AIM OF THE EXERCISE -
Repeat exactly, and only, the lines of the entries below from the one with "Ag2Se (Cmce) /" through the one with "Pt4GeHf (P-6m2) /", both ends included.

Dataset entries -

=======

Calculated properties

ZrTaSi2 (Pmc21) / r2SCAN meta-GGA / theoretical density 8.350 g/cm³ / mean nearest-neighbor separation 2.535 Å / unit-cell parameter a 3.785 Å / cell parameter along the b axis 10.28 Å / lattice parameter c 6.714 Å / mean distance between the tantalum site and the 7 closest atoms 2.673 Å
NiAg3 (Pm-3m) / DFT (PBEsol) / theoretical density 10.54 g/cm³ / mean nearest-neighbor separation 2.771 Å / unit-cell parameter a 3.919 Å / mean distance between the nickel site and the 12 closest atoms 2.771 Å
YIn2GaN4 (I4/mmm) / DFT (PBEsol) / theoretical density 7.483 g/cm³ / mean nearest-neighbor separation 2.157 Å / unit-cell parameter a 4.723 Å / lattice parameter c 8.841 Å / mean distance between the indium site and the 6 closest atoms 2.316 Å
PbTa4C4Sn (P3m1) / r2SCAN meta-GGA / theoretical density 10.91 g/cm³ / mean nearest-neighbor separation 2.174 Å / unit-cell parameter a 3.566 Å / lattice parameter c 15.17 Å / mean distance between the lead site and the 4 closest atoms 3.036 Å
GaAlO3 (Cm) / DFT (PBE) / theoretical density 4.657 g/cm³ / mean nearest-neighbor separation 1.842 Å / unit-cell parameter a 12.22 Å / cell parameter along the b axis 3.011 Å / lattice parameter c 5.772 Å / lattice parameter β (conventional cell) 103.8 deg
ScSr2TaO6 (Pmm2) / DFT (PBEsol) / theoretical density 6.246 g/cm³ / mean nearest-neighbor separation 2.120 Å / unit-cell parameter a 4.028 Å / cell parameter along the b axis 8.138 Å / lattice parameter c 4.032 Å / mean distance between the strontium site and the 6 closest atoms 2.737 Å
ThAu2Ge2 (P4/nmm) / r2SCAN meta-GGA / theoretical density 12.43 g/cm³ / mean nearest-neighbor separation 2.702 Å / unit-cell parameter a 4.482 Å / lattice parameter c 10.26 Å / average first-shell bond length around the Au site 2.592 Å
Ag2ZnO4 (I41/amd) / DFT (PBEsol) / theoretical density 6.288 g/cm³ / mean nearest-neighbor separation 1.969 Å / unit-cell parameter a 5.789 Å / mean distance between the silver site and the 4 closest atoms 2.000 Å
Ti2VCN2 (C2/m), C2/m order / DFT (PBEsol) / theoretical density 5.622 g/cm³ / mean nearest-neighbor separation 2.060 Å / unit-cell parameter a 5.131 Å / cell parameter along the b axis 8.868 Å / lattice parameter c 5.138 Å / lattice parameter β (conventional cell) 109.4 deg
Al2LuScO6 (P-6m2) / DFT (PBEsol) / theoretical density 5.225 g/cm³ / mean nearest-neighbor separation 2.037 Å / unit-cell parameter a 3.340 Å / lattice parameter c 12.16 Å / mean distance between the aluminum site and the 6 closest atoms 2.110 Å
YGdO3 (P3m1) / DFT (PBEsol) / theoretical density 7.202 g/cm³ / mean nearest-neighbor separation 2.278 Å / unit-cell parameter a 3.672 Å / lattice parameter c 5.810 Å / mean distance between the yttrium site and the 7 closest atoms 2.366 Å
AlC6 (P6/mmm) / DFT (PBE) / theoretical density 1.621 g/cm³ / mean nearest-neighbor separation 1.722 Å / unit-cell parameter a 4.268 Å / lattice parameter c 6.431 Å / mean distance between the aluminum site and the 30 closest atoms 3.977 Å
Pr2TiCoO6 (Fm-3m) / DFT (PBEsol) / theoretical density 7.336 g/cm³ / mean nearest-neighbor separation 2.045 Å / unit-cell parameter a 7.599 Å / mean distance between the praseodymium site and the 12 closest atoms 2.687 Å
EuCo2Ge2 (I4/mmm) / DFT (PBE) / theoretical density 8.241 g/cm³ / mean nearest-neighbor separation 2.505 Å / unit-cell parameter a 4.000 Å / lattice parameter c 10.45 Å / mean distance between the cobalt site and the 4 closest atoms 2.343 Å [lab value: a = 4.04, c = 10.47 Å (ThCr2Si2-type tetragonal, 300 K, powder x-ray diffraction)]
Zn2Sb (P4/nmm) / DFT (PBE) / theoretical density 6.647 g/cm³ / mean nearest-neighbor separation 2.822 Å / unit-cell parameter a 4.442 Å / average first-shell bond length around the Zn site 2.957 Å
Na2TaNbO6 (P4/m) / DFT (PBE) / theoretical density 5.644 g/cm³ / mean nearest-neighbor separation 2.104 Å / unit-cell parameter a 5.542 Å / lattice parameter c 3.984 Å / mean distance between the sodium site and the 8 closest atoms 2.659 Å
Ti2TaNbO8 (C2/m) / DFT (PBE) / theoretical density 6.035 g/cm³ / mean nearest-neighbor separation 2.011 Å / unit-cell parameter a 9.534 Å / cell parameter along the b axis 6.028 Å / lattice parameter c 4.766 Å / lattice parameter β (conventional cell) 91.14 deg
TaNbSe5 (Pm) / r2SCAN meta-GGA / theoretical density 5.580 g/cm³ / mean nearest-neighbor separation 2.505 Å / unit-cell parameter a 5.147 Å / cell parameter along the b axis 4.990 Å / lattice parameter c 8.164 Å / lattice parameter β (conventional cell) 108.4 deg
RuNiAl2 (P4/mmm) / DFT (PBEsol) / theoretical density 7.055 g/cm³ / mean nearest-neighbor separation 2.537 Å / unit-cell parameter a 2.976 Å / lattice parameter c 5.679 Å / mean distance between the aluminum site and the 14 closest atoms 2.707 Å
Ag2Se (Cmce) / r2SCAN meta-GGA / theoretical density 7.861 g/cm³ / mean nearest-neighbor separation 2.705 Å / unit-cell parameter a 4.850 Å / cell parameter along the b axis 7.413 Å / lattice parameter c 6.925 Å / mean distance between the selenium site and the 8 closest atoms 2.796 Å [lab value: Ag2Se (P212121): density 8 g/cm³]
delafossite CuAlO2 (R-3m) / DFT (PBEsol) / theoretical density 5.124 g/cm³ / mean nearest-neighbor separation 1.869 Å / unit-cell parameter a 2.851 Å / lattice parameter c 16.93 Å / mean distance between the aluminum site and the 6 closest atoms 1.908 Å [lab value: density 5.104 g/cm³ (rhombohedral, X-ray), a = 2.86 Å (delafossite)]
Pt4GeHf (P-6m2) / r2SCAN meta-GGA / theoretical density 17.53 g/cm³ / mean nearest-neighbor separation 2.646 Å / unit-cell parameter a 4.511 Å / lattice parameter c 5.545 Å / mean distance between the hafnium site and the 3 closest atoms 2.605 Å
ScLiH2F2 (R3m) / PBE+D3(BJ) / theoretical density 2.454 g/cm³ / mean nearest-neighbor separation 2.063 Å / unit-cell parameter a 3.559 Å / lattice parameter c 17.01 Å / mean distance between the scandium site and the 8 closest atoms 2.086 Å
K2CuF4 (I4/mmm) / DFT (PBEsol) (remark: not the ground state) / theoretical density 3.436 g/cm³ / mean nearest-neighbor separation 2.171 Å / unit-cell parameter a 4.048 Å / lattice parameter c 12.84 Å / mean distance between the copper site and the 6 closest atoms 2.008 Å [lab value: density 3.29 g/cm³, a = 4.155, c = 12.74 Å (K2MgF4 type)]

=======

EXERCISE OUTPUT -
Ag2Se (Cmce) / r2SCAN meta-GGA / theoretical density 7.861 g/cm³ / mean nearest-neighbor separation 2.705 Å / unit-cell parameter a 4.850 Å / cell parameter along the b axis 7.413 Å / lattice parameter c 6.925 Å / mean distance between the selenium site and the 8 closest atoms 2.796 Å [lab value: Ag2Se (P212121): density 8 g/cm³]
delafossite CuAlO2 (R-3m) / DFT (PBEsol) / theoretical density 5.124 g/cm³ / mean nearest-neighbor separation 1.869 Å / unit-cell parameter a 2.851 Å / lattice parameter c 16.93 Å / mean distance between the aluminum site and the 6 closest atoms 1.908 Å [lab value: density 5.104 g/cm³ (rhombohedral, X-ray), a = 2.86 Å (delafossite)]
Pt4GeHf (P-6m2) / r2SCAN meta-GGA / theoretical density 17.53 g/cm³ / mean nearest-neighbor separation 2.646 Å / unit-cell parameter a 4.511 Å / lattice parameter c 5.545 Å / mean distance between the hafnium site and the 3 closest atoms 2.605 Å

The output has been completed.